▶ **Text**

"Ten[sors with] a[utomatic] Diff[erentiation]"
The TenaDiff library implements a tensor abstraction that automatically builds compute graphs and handles reverse-mode automatic differentiation, allowing users to easily build custom neural networks.
The library is implemented from scratch in C++23 and is designed to align with the PyTorch API.
Let's take a look at a simple example: performing a single step of gradient descent while fitting a model to a line.
// Create parameters for bias and slope.
// We will fit the line using a model of the form y = bias + slope * x.
// Each parameter will of shape (1,).
// The bias will be initialized to -0.03.
// The slope will be initialized to 0.01.
auto bias = Tensor<double>::create(Shape{1}, {-0.03});
auto slope = Tensor<double>::create(Shape{1}, {0.01});
// Set each tensor to require gradients so that
// they accumulate gradients during the backward pass.
bias->set_requires_grad(true);
slope->set_requires_grad(true);
// Create tensors to store intermediate results during the forward
// and backward passes.
// The input will be of shape (batch_size,).
// We will need to broadcast the bias and slope parameters
// to match the shape of the input.

▶ **Work item**
Decide whether each of these statements agrees with the text on the TenaDiff library, answering yes or no and quoting the words that settle it: 1. The library is written from scratch in C++20. 2. The slope starts at 0.01. 3. The input has the shape (batch_size,).

▶ **Material provided**
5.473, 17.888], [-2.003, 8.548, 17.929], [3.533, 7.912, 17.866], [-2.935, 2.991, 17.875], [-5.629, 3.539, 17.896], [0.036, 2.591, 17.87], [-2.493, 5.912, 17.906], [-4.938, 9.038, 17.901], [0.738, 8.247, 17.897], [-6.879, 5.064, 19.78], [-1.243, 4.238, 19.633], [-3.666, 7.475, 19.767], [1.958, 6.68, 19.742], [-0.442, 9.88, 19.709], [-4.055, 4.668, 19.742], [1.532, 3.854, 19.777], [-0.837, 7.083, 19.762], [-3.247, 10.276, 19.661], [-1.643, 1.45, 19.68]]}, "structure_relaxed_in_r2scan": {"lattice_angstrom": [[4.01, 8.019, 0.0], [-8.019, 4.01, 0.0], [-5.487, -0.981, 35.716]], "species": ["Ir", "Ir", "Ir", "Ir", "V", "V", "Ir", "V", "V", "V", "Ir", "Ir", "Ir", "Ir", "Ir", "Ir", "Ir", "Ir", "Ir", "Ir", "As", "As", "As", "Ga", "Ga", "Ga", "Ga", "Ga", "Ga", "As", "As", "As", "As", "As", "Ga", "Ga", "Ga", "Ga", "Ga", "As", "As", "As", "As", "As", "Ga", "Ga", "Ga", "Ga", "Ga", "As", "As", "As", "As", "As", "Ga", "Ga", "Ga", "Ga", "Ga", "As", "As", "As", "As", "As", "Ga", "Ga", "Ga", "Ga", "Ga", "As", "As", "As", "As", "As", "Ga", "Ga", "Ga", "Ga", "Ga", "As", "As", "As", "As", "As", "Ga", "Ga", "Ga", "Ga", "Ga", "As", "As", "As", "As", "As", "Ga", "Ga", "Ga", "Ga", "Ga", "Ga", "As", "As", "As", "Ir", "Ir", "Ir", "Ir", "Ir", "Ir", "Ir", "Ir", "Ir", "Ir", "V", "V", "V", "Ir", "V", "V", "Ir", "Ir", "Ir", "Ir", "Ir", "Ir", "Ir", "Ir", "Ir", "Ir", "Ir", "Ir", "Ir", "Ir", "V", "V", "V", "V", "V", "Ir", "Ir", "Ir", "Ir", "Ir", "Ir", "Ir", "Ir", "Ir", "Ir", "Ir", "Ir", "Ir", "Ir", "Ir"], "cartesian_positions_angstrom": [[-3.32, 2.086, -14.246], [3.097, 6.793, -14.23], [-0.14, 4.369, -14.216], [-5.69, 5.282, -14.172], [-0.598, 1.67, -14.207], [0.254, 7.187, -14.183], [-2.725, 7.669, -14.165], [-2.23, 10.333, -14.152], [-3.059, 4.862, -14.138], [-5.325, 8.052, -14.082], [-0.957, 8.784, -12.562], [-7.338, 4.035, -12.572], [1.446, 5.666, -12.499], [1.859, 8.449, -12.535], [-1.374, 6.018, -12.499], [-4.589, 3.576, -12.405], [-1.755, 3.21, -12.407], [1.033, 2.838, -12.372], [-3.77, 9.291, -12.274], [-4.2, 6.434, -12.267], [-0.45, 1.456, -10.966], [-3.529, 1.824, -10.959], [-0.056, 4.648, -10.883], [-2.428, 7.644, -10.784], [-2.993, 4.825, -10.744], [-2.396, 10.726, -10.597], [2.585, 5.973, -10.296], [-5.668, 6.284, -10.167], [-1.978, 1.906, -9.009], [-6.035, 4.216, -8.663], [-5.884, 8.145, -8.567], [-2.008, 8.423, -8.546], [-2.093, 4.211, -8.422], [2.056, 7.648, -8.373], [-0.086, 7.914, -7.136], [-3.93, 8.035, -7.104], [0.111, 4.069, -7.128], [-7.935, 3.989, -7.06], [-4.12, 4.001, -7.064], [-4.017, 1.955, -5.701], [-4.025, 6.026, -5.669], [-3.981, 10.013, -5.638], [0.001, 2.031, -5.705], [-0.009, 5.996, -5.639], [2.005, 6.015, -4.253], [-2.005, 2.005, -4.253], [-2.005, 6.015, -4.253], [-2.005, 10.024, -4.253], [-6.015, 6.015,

▶ **Exercise output**
1. No: "implemented from scratch in C++23"
2. Yes: "The slope will be initialized to 0.01."
3. Yes: "The input will be of shape (batch_size,)."